This is the 15th year of continuous daily publication for 365Caws. All things considered, it's likely it will be the last year as it is becoming increasingly difficult for me to find interesting material. However, I hope that I may have inspired someone to a greater curiosity about the natural world with my natural history posts, or encouraged a novice weaver or needleworker. If so, I've done what I set out to do.
Saturday, January 18, 2020
Tricks Of The Trade
Day 97: My grandmother was an expert needlewoman and taught me almost everything I know, "almost" being a qualifier. Gma did not tat, nor did anyone else in my immediate family, so when I took a job as an art-needlework consultant at the ripe old age of 18, I was determined to remedy this lack of knowledge. One of my co-workers was a practitioner of the art and agreed to teach me to tat with a shuttle, and for years, that was how I did my tatting. Now I needle-tat, a quicker process by far, but that's not the subject of this discussion.
My husband's maternal grandmother, like many of the women of her generation, was also skilled in a number of needleart techniques. She and I hit it off from Day One because of our common interests.

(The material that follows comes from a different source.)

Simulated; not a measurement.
{"formula": "ScZrSb", "space_group": "I4/mmm", "property": "electric field gradients and quadrupole couplings", "method": {"name": "r²SCAN", "program": "dft", "known_error": "In our tests on 74 crystals, 83 quadrupole couplings of various elements lay typically 10% from the measured ones, and within 25% four times in five, though small ones can be far off."}, "notes": ["The gradients are for atoms at rest. Vzz is the tensor's principal value of largest size. A coupling is the size of eQVzz/h, for the isotope's tabulated quadrupole moment Q (Stone, IAEA, INDC(NDS)-0833, 2021).", "Spin–orbit coupling is left out, which can move the gradients at and beside Sb. In our tests it moved some heavy elements' by next to nothing, and Bi's in Bi₂Se₃ by over half."], "caution": "Some of these results are doubtful; see the notes after them.", "values": {"sites": {"Sc": {"Vzz_1e21_V_per_m2": -2.92, "asymmetry": 0.0, "isotope": "45Sc", "quadrupole_coupling_size_MHz": 15.5, "highest_NQR_line_MHz": 3.33}, "Zr": {"Vzz_1e21_V_per_m2": 2.27, "asymmetry": 0.34, "isotope": "91Zr", "quadrupole_coupling_size_MHz": 9.64, "highest_NQR_line_MHz": 2.83}, "Sb": {"Vzz_1e21_V_per_m2": -0.46, "asymmetry": 0.0, "Vzz_axis": "along c (towards a neighbouring Sc)", "isotope": "121Sb", "quadrupole_coupling_size_MHz": 6.1, "highest_NQR_line_MHz": 1.83}}}, "structure": {"cell": {"a": 4.169, "c": 15.924}, "sites": [["Sc", "4e", 0, 0, 0.174], ["Zr", "4c", 0, 0.5, 0], ["Sb", "4e", 0, 0, 0.3588]], "relaxed_in": "r²SCAN", "starting_structure": "a calculated one from the Alexandria database"}, "ground_state": {"method": "r²SCAN", "program": "dft", "energy_above_hull_meV_per_atom": 7, "magnetic_order": "none"}, "notes_on_the_results": {"notes": ["By Löwdin's projections, Sb's p orbital along the axis of Vzz holds 1.33 electrons, and the two across it 1.32 each on average. These counts move charge from anions to cations, so they compare only between sites with like neighbours, and to about 0.03 electron. In our tests an imbalance of under 0.2 electron followed the gradient poorly.", "At Sc and Zr, a coarser mesh of k-points may change the gradient by up to a quarter, or by 0.04 × 10²¹ V/m² where it is small.", "The remaining notes are on the crystal's structure and ground state.", "The crystal lies 7 meV per atom above another structure of this formula, one from our own calculations in space group P4/nmm."]}, "run_times": {"this_property": ["r²SCAN single point with electric field gradients (6 atoms, 3,087 k-points): 13 s on 16 vCPUs (AMD EPYC).", "r²SCAN single point with electric field gradients (6 atoms, 1,600 k-points): 20 s on 4 vCPUs (AMD EPYC).", "r²SCAN single point (6 atoms, 800 k-points): 15 s on 4 vCPUs (AMD EPYC).", "Together these used 5.8 vCPU-minutes."]}}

She taught me a valuable and simple way to keep my picots even (picots..."pee-koes"...are the little loops made by a single thread along the edges of a ring or chain). Today, you can buy "picot gauges" in a variety of types, but Grandma Agnes' method costs nothing (or next to nothing). Simply make a mark on your finger with indelible ink showing the length of thread (use a ruler) to be left between double stitches where a picot occurs. It will wash off or wear off in time, so make a note of the measurement so you can reapply it at need.